Often the small business owner is tied directly to the company through the credit report. This works well creating a global cash flow picture as well as payment history. The issue is activity and the antiquated scoring of the system.

First, when the small business owner sets out the only way of determining if the risk is good for the bank is a personal credit report. Determining if bills are paid on time, how much credit is outstanding vs. available, and if there are any derogatory items such as liens or judgments will help make a decision for the bank. Honestly, a credit score was not even something we were told to look at unless it started with a 5! It was about the detail…that has changed.

Second, the credit report is used to determine existing payments and balances to determine if the new loan can be repaid with sufficient margin. If current debt obligations are greater than income then a significant mitigating factor must be present.
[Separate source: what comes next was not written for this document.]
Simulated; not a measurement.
{"formula": "Sc2Mn4Cu3C3", "space_group": "C2/c", "property": "plasma frequency and Fermi velocity", "method": {"name": "r²SCAN", "program": "The DFT code and BoltzTraP2 26.3.1", "known_error": "In our tests on 28 metals, its plasma frequencies missed the measured ones by 13% in the median and were mostly too high, most of all in the magnets Fe and FeSn, at 1.7 and 2.6 times the measured."}, "notes": ["BoltzTraP2 interpolated the bands from 1530 irreducible k-points. The sums over the Fermi surface are at 300 K, without spin–orbit coupling. The plasma frequency is Drude's, unscreened. All electrons are taken to have one mean free path λ, which isn't calculated. Correlations that make electrons heavier are left out.", "These are the figures of the magnetic order that is given, and can change much with that order.", "The remaining notes are on the crystal's structure and ground state.", "r²SCAN can give a metal moments that are too large, or that the real one lacks, and can choose the wrong order."], "values": {"plasma_frequency_eV": 1.59, "rms_fermi_velocity_1e5_m_per_s": 1.52, "resistivity_times_mean_free_path_1e-16_ohm_m2": 31.2, "lowest_plasma_frequency_eV": 1.06, "highest_plasma_frequency_eV": 1.82, "resistivity_times_mean_free_path_along_best_axis_1e-16_ohm_m2": 23.2, "resistivity_times_mean_free_path_along_worst_axis_1e-16_ohm_m2": 64.2}, "structure": {"cell": {"a": 8.824, "b": 5.107, "c": 12.861, "beta": 103.69}, "sites": [["Sc", "8f", 0.0406, 0.0804, 0.883], ["Mn", "8f", 0.1096, 0.406, 0.0778], ["Mn", "8f", 0.228, 0.4208, 0.4216], ["Cu", "4e", 0, 0.4281, 0.25], ["Cu", "8f", 0.2435, 0.1561, 0.2525], ["C", "4c", 0.25, 0.25, 0], ["C", "8f", 0.0878, 0.2641, 0.5004]], "relaxed_in": "r²SCAN", "starting_structure": "a calculated one from the Open Quantum Materials Database"}, "ground_state": {"method": "r²SCAN", "program": "dft", "energy_above_hull_meV_per_atom": 72, "magnetic_order": "antiferromagnetic"}, "notes_on_the_results": {"notes": ["The plasma frequency is 1.82 eV along b, 1.77 along a and 1.06 normal to the ab plane, with a root mean square of 1.59. On their own k-mesh, these sums have 0.49 states per eV and atom at the Fermi level.", "The resistivity times λ is 23.2 × 10⁻¹⁶ Ω m² along b, 26.7 at 2° from a and 64.2 at 2° from the normal to the ab plane, with a harmonic mean of 31.2."]}, "run_times": {"this_property": ["r²SCAN single point with band energies, 15 runs (24 atoms, 300 k-points, spin-polarised): from 2.4 min (bands at 86 k-points) to 7.8 min (bands at 306 k-points) on 16 vCPUs, summing to 51 min.", "BoltzTraP2, band interpolation and Boltzmann transport, 4 runs (24 atoms): from 4 s (20 bands, 86 irreducible k-points) to 15 s (22 bands, 1,530 irreducible k-points) on 4 vCPUs (AMD EPYC), summing to 30 s.", "Together these used 14 vCPU-hours."]}}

Such as, does the loan request pay off all debt and reduce monthly payments? If not be prepared for a turn down.

Now we know how the credit report is used by a banker for a commercial loan. What are the issues? Everyone looks at it now. Buy a house, car, boat, insurance, increase business line of credit etc. every financial transaction often has a credit inquiry attached. This will reduce your score. The solution? Be cautious on who and how often the report is pulled. Second, obtain a D& B number. Go online to www.dnb.com and sign up for your free number. Begin offering that to clients and as the number grows you can reduce the number of inquiries on your personal credit. This will not eliminate the issue but alleviate it a little. Every point counts!

Hope that helps explain how a credit report is used by the bank and offer an option to help improve your score.